Fixing online safety where it counts

Facebook’s in the news again as yet another country wants them to add a “safety” or “panic” button to the site so that users (especially children) can easily report any improper contact from other users. This time it’s Australia asking for it, but a similar row erupted a few months ago with Facebook’s UK operation.

The trouble is that these law enforcement and child protection agencies are trying to address the problem in the wrong place. Facebook is an obvious target because of its size, and because it has definitely been the source of improper contact in the past. But what of the many other websites out there which allow inter-user communication – from forums, through IM proxies, all the way up to the social networking sites of which Facebook is just one example (albeit the biggest)?
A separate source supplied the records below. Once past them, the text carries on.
{"formula": "YHI2", "sg": "P63/mmc", "xc": "HSE06+BSE", "index of refraction at 589 nm (excitons included)": 2.646}
{"formula": "spinel GeSi2N4", "case": "at p = 5 GPa", "xc": "HSE06+BSE", "index of refraction at 589 nm (excitons included)": 2.317}
{"formula": "trirutile Ta2ZnO6", "xc": "HSE06+BSE", "index of refraction at 589 nm (excitons included)": 2.381}
{"formula": "triclinic CaGe2O5", "xc": "HSE06+BSE", "index of refraction at 589 nm (excitons included)": 1.899}
{"formula": "Ga2MgO4", "sg": "Cmcm", "xc": "HSE06+BSE", "index of refraction at 589 nm (excitons included)": 2.007, "measured": "Ga2MgO4 (spinel, Fd-3m): refractive index = 2 (single crystal, at 300 nm, ellipsometry)"}
{"formula": "AlGaO3", "sg": "P21/m", "case": "same cell size and shape as ScAlO3", "xc": "HSE06+BSE", "index of refraction at 589 nm (excitons included)": 1.929}
{"formula": "HfMg2O4", "sg": "Fd-3m", "case": "at p = 4 GPa", "xc": "HSE06+BSE", "index of refraction at 589 nm (excitons included)": 1.934}
{"formula": "NaCl-type SrO", "case": "biaxial ε_∥ = +0.8%, (001) plane", "xc": "HSE06+BSE", "index of refraction at 589 nm (excitons included)": 2.080, "measured": "unstrained SrO (rock-salt, Fm-3m): refractive index = 1.87 (at 589 nm)"}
Simulation summary

Rb₂PtTe₂ (Immm, orthorhombic) was studied in r2SCAN, where its formation energy equals -0.96 eV/atom.

Within r2SCAN, ZnSO₄ (P4̄3n, cubic) is found to have a formation energy of -1.54 eV/atom. As measured, ZnSO4 (orthorhombic, Pnma) has a formation enthalpy of -982.8 kJ/mol (298 K).

EuIrGaSn (Cmc21) was studied in LDA, where its formation energy equals -0.66 eV/atom.

ZnAl₂S₄ (P4̄2c, tetragonal) was studied in r2SCAN, where its formation energy equals -0.94 eV/atom.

Calculated properties

the reaction CHCHO* → C2H2* + O* on Mo(110) / harmonic transition-state theory on rev-vdW-DF2 (remark: this method missed its lab check on barriers) / 200 °C forward rate constant, log10(k/s⁻¹): 13.0 / 300 °C forward rate constant, log10(k/s⁻¹): 13.1 / 400 °C forward rate constant, log10(k/s⁻¹): 13.1 / log10 of the reverse rate coefficient in s⁻¹ per surface site at 300 °C, for unit coverages of the reacting species: -7.9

{"compound": "Co3Ni2Si5", "space_group": "P4/mmm", "system": "(110) surface, 5.9 Å film", "method": "r2SCAN", "surface energy [J/m²]": 0.79}
{"compound": "(110)-oriented Al4GaPt surface", "space_group": "#141", "system": "8.4-Å-thick slab", "method": "r2SCAN+SOC", "surface energy [J/m²]": 1.36}
{"compound": "(010)-oriented ZnZr2Si surface", "space_group": "#38", "system": "5.7-Å-thick slab", "method": "PBEsol", "surface energy [J/m²]": 2.31}
{"compound": "(11-20)-oriented tungsten diboride surface", "space_group": "#166", "system": "4.5-Å-thick slab", "method": "HSE06", "remark": "doubtful: it includes the strain energy of another functional's geometry", "surface energy [J/m²]": 3.13}
{"compound": "Sc2PdCu", "space_group": "P4/mmm", "system": "(110) surface, 4.6 Å film", "method": "r2SCAN+SOC", "surface energy [J/m²]": 1.30}
{"compound": "(110)-oriented Cu6Ag surface", "space_group": "#71", "system": "8.4-Å-thick slab", "method": "HSE06", "remark": "doubtful: it includes the strain energy of another functional's geometry", "surface energy [J/m²]": 1.14}
{"compound": "TiTaO4", "space_group": "P2/c", "system": "(001) surface, 7.5 Å film", "method": "optB88-vdW", "surface energy [J/m²]": 1.69}
{"compound": "(100)-oriented CaBaGe surface", "space_group": "#62", "system": "8.5-Å-thick slab", "method": "PBEsol", "surface energy [J/m²]": 0.87}
{"compound": "(110)-oriented AlCuCoIr surface", "space_group": "#216", "system": "8.2-Å-thick slab", "method": "vdW-DF", "remark": "doubtful: it includes the strain energy of another functional's geometry", "surface energy [J/m²]": 1.82}
{"compound": "(110)-oriented manganese aluminum surface", "space_group": "#221", "system": "10.3-Å-thick slab", "method": "optB86b-vdW", "remark": "doubtful: it includes the strain energy of another functional's geometry", "surface energy [J/m²]": 2.02}
{"compound": "(11-20)-oriented Mg2SrAs2 surface", "space_group": "#164", "system": "8.8-Å-thick slab", "method": "LDA", "remark": "doubtful: it includes the strain energy of another functional's geometry", "surface energy [J/m²]": 0.89}
{"compound": "(110)-oriented CaSr4Ba surface", "space_group": "#123", "system": "10.0-Å-thick slab", "method": "PBEsol", "remark": "doubtful: the cells may differ in a second way, such as a distortion that only some of them made, so their differences needn't come from the stated change", "surface energy [J/m²]": 0.41}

Trying to get buttons added on a site-by-site basis is a Sisyphean challenge – no sooner has one site gained a button than there is another growing in market share which needs to be similarly adorned. No, adding buttons to sites is not the right solution. Instead they need to be added to the browser.

Adding the panic button to the browser itself isn’t as straightforward as it sounds. There would need to be agreement on how it works: Would the browser become responsible for submitting an abuse report to the authorities? If so, it would require some sort of API to obtain relevant information from the site itself. Or would it simply call a web service on the site, triggering an abuse report from that end, and hooking into whatever abuse reporting system the site already has in-place.

My preference would be for both. Hitting the button would call an API on the site, triggering any well-behaved site to store a log of relevant details, and returning an identifier to the browser. The browser itself would submit an incident report to the relevant authorities which includes the returned identifier (so that the two reports can be reconciled if needed), and attaching a screenshot, copies of cookies, or other pertinent data. The user would be able to review this information before sending it, and add their own notes. This isn’t too different to the automatic crash reporters that most browsers include now, except that the more sensitive nature of the information would require some additional safeguards.

The beauty of this approach is that the authorities only have to deal with the relatively small pool of browser vendors, not the much larger ocean of websites. If a website doesn’t support the API then a report can still be submitted, it just means slightly less evidence being available. The authorities might still need to bring a little pressure to bear on individual websites to support the API, but as this has no visible impact there’s likely to be less resistance than there is to adding a button to every page on a site.

By building this into the browser itself it’s immediately available on all sites regardless of size. Adults could opt to not show the button at all, while browsers and extensions that target children (such as Kidzui or Glubble) could enforce its visibility at all times. Consistent button design and default placement across browsers would make it easy to educate children about the button’s use without needing to get specific about any one browser.

So stop pestering Facebook with this, because the day after they give in and implement a safety button, some other bright star of the online world will hit the headlines with improper contacts. Fix the issue where it really needs fixing: at a place in the software stack that can address it for all websites, not just one.